* Work to complete:
Using the text about the year 2014, explain in one to three sentences why its writer would not speak of "a happy end to an eventful year".

Passage provided START

December 31, 2014

2014

In this age of smartphones and broadcasted texts and group messages, if your father makes you sit and type a New Year message on his 0-9 Keypad phone, and then asks you to send them one by one to his 1000s of contacts, taking confirmation on each contact; then I won't call it a happy end to an eventful year. 

2014 was supposed to be the greatest year of my life. I had all the plans, and all the enthusiasm. But in the end, it turned out be far from the greatest. 

I fought the worst depression of my life in March-April, had planned to participate in a triathlon but couldn't even start preparation, wanted to develop a more extroverted persona but mostly continued with my recluse characteristics, book 2 couldn't be completed on time, missed the deadline for the planned switch, was annoyed with the constant health niggles in the second half of the year, suffering insomania for past 3 weeks, and so on... The list of failures and heartbreaks and problems is long. 

But it wasn't all gloom and doom. First and foremost I dreamt and became a (self) published author! Tried my hands in various forms of creative writing including fiction and had quite a decent success. Wrote songs and collaborated on composing them, recorded musical recitations,  ran a pretty satisfying 6K despite illness, made more than 150 compositions taking the collection on #1000Sher to more than double in an year. Self challenged myself and remained successful on numerous occasions: whether blogging regularly for a month, or the 30 day composing challenge, or the number of restrictions I put on myself to check my self discipline. I traveled more and experienced more new things than the other years. I became a better and more confident employee and finally even an entrepreneur (by selling the novel!). And most important of them all, I bonded and created/strengthened so many relationships. If nothing else, this would have a very positive effect over the years to come.

Passage provided END
Data START

-1.65}}}}, "TiN | upper Mo3Al": {"spacing_of_the_two_first_layers_A": 1.3, "their_ranges_of_heights_A": [0.2, 0.45], "pairs_of_the_two_materials": {"N-Al": {"shortest_A": 1.89, "within_2.3_A": {"per_nm2": 4.0, "mean_A": 1.93}}, "N-Mo": {"shortest_A": 2.0, "within_2.59_A": {"per_nm2": 24.1, "mean_A": 2.13}}, "Ti-Al": {"shortest_A": 2.76, "within_3.19_A": {"per_nm2": 4.0, "mean_A": 2.77}}, "Ti-Mo": {"shortest_A": 2.81, "within_3.48_A": {"per_nm2": 24.1, "mean_A": 3.0}}}, "atoms_at_the_interface": {"TiN": {"N": {"atoms": 10, "mean_bader_charge_e": -1.65}}, "upper Mo3Al": {"Mo": {"atoms": 6, "mean_bader_charge_e": 0.82}}}}, "the leads' deeper relaxed planes": {"lower Mo3Al": {"Mo": {"atoms": 18, "mean_bader_charge_e": -0.35}, "Al": {"atoms": 6, "mean_bader_charge_e": 1.03}}, "upper Mo3Al": {"Mo": {"atoms": 18, "mean_bader_charge_e": -0.35}, "Al": {"atoms": 6, "mean_bader_charge_e": 1.03}}}, "net_bader_charge_e_per_nm2": {"lower Mo3Al": 8.9, "TiN": -17.8, "upper Mo3Al": 8.9}}, "notes": ["In r²SCAN, PBEsol and LAK: a crystal's potential in the slab strays from its bulk's by over 0.15 eV somewhere, so the slab may be too short."], "structure": {"about": "The relaxed slab. Its first 21 atoms and its next 21 are perfect crystal, which the lower and the upper lead continue.", "cell_A": [[5.0252, 0.0, 0.0], [0.0, 14.88, 0.0], [0.0, 0.0, 42.0]], "atoms_A": [["Mo", 3.768, 5.107, 8.96], ["Mo", 3.768, 10.067, 8.96], ["Mo", 3.768, 0.147, 8.96], ["Mo", 1.257, 5.107, 8.96], ["Mo", 1.257, 10.067, 8.96], ["Mo", 1.257, 0.147, 8.96], ["Al", 2.513, 7.587, 8.96], ["Al", 2.513, 12.547, 8.96], ["Al", 2.513, 2.627, 8.96], ["Mo", 0.0, 7.587, 7.731], ["Mo", 0.0, 12.547, 7.731], ["Mo", 0.0, 2.627, 7.731], ["Mo", 2.513, 6.345, 6.5], ["Mo", 2.513, 11.305, 6.5], ["Mo", 2.513, 1.385, 6.5], ["Mo", 2.513, 8.829, 6.5], ["Mo", 2.513, 13.789, 6.5], ["Mo", 2.513, 3.869, 6.5], ["Al", 0.0, 5.107, 6.5], ["Al", 0.0, 10.067, 6.5], ["Al", 0.0, 0.147, 6.5], ["Al", 3.238, 14.035, 32.554], ["Al", 3.238, 4.115, 32.554], ["Al", 3.238, 9.075, 32.554], ["Mo", 1.983, 11.555, 32.554], ["Mo", 1.983, 1.635, 32.554], ["Mo", 1.983, 6.595, 32.554], ["Mo", 4.494, 11.555, 32.554], ["Mo", 4.494, 1.635, 32.554], ["Mo", 4.494, 6.595, 32.554], ["Mo", 0.725, 14.035, 33.783], ["Mo", 0.725, 4.115, 33.783], ["Mo", 0.725, 9.075, 33.783], ["Al", 0.725, 11.555, 35.015], ["Al", 0.725, 1.635, 35.015], ["Al", 0.725, 6.595, 35.015], ["Mo", 3.238, 0.397, 35.015], ["Mo", 3.238, 5.357, 35.015], ["Mo", 3.238, 10.317, 35.015], ["Mo", 3.238, 12.793, 35.015], ["Mo", 3.238, 2.873, 35.015], ["Mo", 3.238, 7.833, 35.015], ["N", 4.153, 0.668, 17.029], ["N", 1.597, 14.01, 17.137], ["N", 4.126, 12.541, 17.116], ["N", 1.592, 11.075, 17.146], ["N", 4.152, 9.544, 17.037], ["N", 1.557, 8.078, 17.078], ["N", 4.178, 6.564, 17.088], ["N", 1.557, 5.11, 17.233], ["N", 4.182, 3.653, 17.082], ["N", 1.561, 2.136, 17.074], ["Ti", 3.316, 2.189, 18.166], ["Ti", 0.752, 0.633, 18.33], ["Ti", 3.29, 13.996, 18.278], ["Ti", 0.828, 12.552, 18.237], ["Ti", 3.281, 11.089, 18.283], ["Ti", 0.752, 9.57, 18.341], ["Ti", 3.311, 8.028, 18.18], ["Ti", 0.829, 6.659, 18.269], ["Ti", 3.227, 5.106, 18.225], ["Ti", 0.838, 3.553, 18.26], ["N", 2.452, 0.648, 19.494], ["N", 4.952, 14.02, 19.517], ["N", 2.463, 12.543, 19.535], ["N",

Data END

* Answer space:
Smartphones, broadcasted texts and group messages are available, yet the writer describes a father making you type a New Year message on his 0-9 keypad phone. He then asks you to send it one by one to his 1000s of contacts, taking confirmation on each contact.